The term “patent troll” would appear to date back to 1993 when the term was used to describe companies that filed aggressive patent lawsuits. The term became more widely used in 2001 by Peter Detkin, who was assistant general counsel for Intel at the time. Detkin used the term “patent extortionist” but later modified the term when Intel filed counter-suits. Intel has a large inventory of patents—mostly home-grown—but others have been purchased to head off competition.
Patent trolls often prefer less pejorative titles, such as “non-practicing entity,” “patent dealer,” or the even more genteel “patent marketeer.” I prefer the original usage of patent troll, which has a nice ring to it and is much more likely to grab the reader’s attention than the somewhat wimpish non-practicing entity or NPE.
The buying and selling of patents can be a sizable and often profitable business. For example, the bankrupt Canadian telecommunications company Nortel recently announced its intention to sell most of its wireless patents to Google for $900 million.
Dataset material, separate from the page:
[GGA-PBE] KAu3S2 (space group C2/m): average electron effective mass = 0.37 m₀
[PET-OMAD-S (machine-learned potential)] Pt3S2Se4 (space group C2/m, monoclinic), C2/m order with 39% unlike pairs (remark: doubtful: it includes the strain energy of another functional's geometry): E − E(C2/m order, 50% unlike pairs) = -0.825 meV atom⁻¹
[MACE-MPA-0 (machine-learned potential)] WMoZn6N8 (space group Pm, monoclinic), +0.5% biaxial strain in the (010) plane: E_strain = 0.442 meV atom⁻¹, average of the two in-plane principal stresses (tension taken as positive) = 1.122 GPa
[rigid-ion Morse (force field)] anatase (TiO2), -1% uniaxial strain along [001] (remark: without LO-TO splitting): maximum zone-center phonon frequency (no LO-TO splitting) = 773 cm^-1 [experiment: unstrained TiO2 (anatase, I41/amd): highest zone-centre phonon = 639 cm⁻¹ (powder, Raman)]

Google doesn’t really want all those 6,000 patents but needs to use a few key patents to defend its Android wireless software platform.
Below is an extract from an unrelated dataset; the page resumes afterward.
Simulation summary

Task: estimate the r²SCAN result for a Zn atom (bonded to 4 O; 3.29 Å from the defect) at an O vacancy holding one H (charge +1; as H on metal; the missing O was bonded to 2 In and 1 Ga; nearest metals Ga at 1.8 Å, In at 2.3 Å, In at 2.4 Å, Ga at 3.3 Å and Zn at 3.4 Å) in amorphous InGaZnO₄ with a low mass density of 4.75 g cm⁻³ (remark: not checked against measurements; a learned potential made the glass; without the cell's charged background, about 0.2 eV higher per unit of positive charge; with the core hole its sign may differ).
Answer: Zn 1s BE shift (initial state only) vs. mean Zn BE of the defect-free film 0.44 eV and Zn 1s binding energy shift in the initial-state approximation, relative to the same atom without the defect 0.00 eV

The Nortel sale is attracting lots of attention worldwide since the Google bid mainly sets a range of minimum prices for other bidders to use in their own proposals. Nortel will file the proposed agreement with a Delaware bankruptcy court and will hold the actual auction in June, giving the patent trolls and other interested parties plenty of time to declare their interest in one or more groups of patents.
One surprising entry was a company formed by Dr. Nathan Myhrvold, the former director of information technology for Microsoft. Myhrvold has been gobbling up patents faster than a computerized vacuum cleaner. His company, Intellectual Ventures, now owns about 20,000 patents, making the organization a significant factor in the field. By comparison, large high-technology companies often have a patent portfolio of upwards of 25,000 items, mostly developed in-house.
Clearly, one of Myhrvold’s goals is attempting to set up a patent exchange where patents may be bought and sold freely (although fees may be needed). In the face of potential litigation and other actions, in 2008 a group of large high-technology companies formed the Allied Security Trust (including Cisco, Ericsson, Google, Hewlett-Packard, and Verizon) with the goal of identifying and obtaining key patents before they might fall into the hands of the patent trolls. Indeed, given the threats of Allied Security, the Trust is acting like a typical patent troll... admittedly a very large patent troll.
In my view, the solution to this patent troll situation lies in establishing flexible cross-licensing agreements to avoid massive settlements. Such agreements could require that the participants come up with a way of offering reasonable licenses to smaller competitive products. This way, all the potential litigants could settle out of court for more reasonable amounts.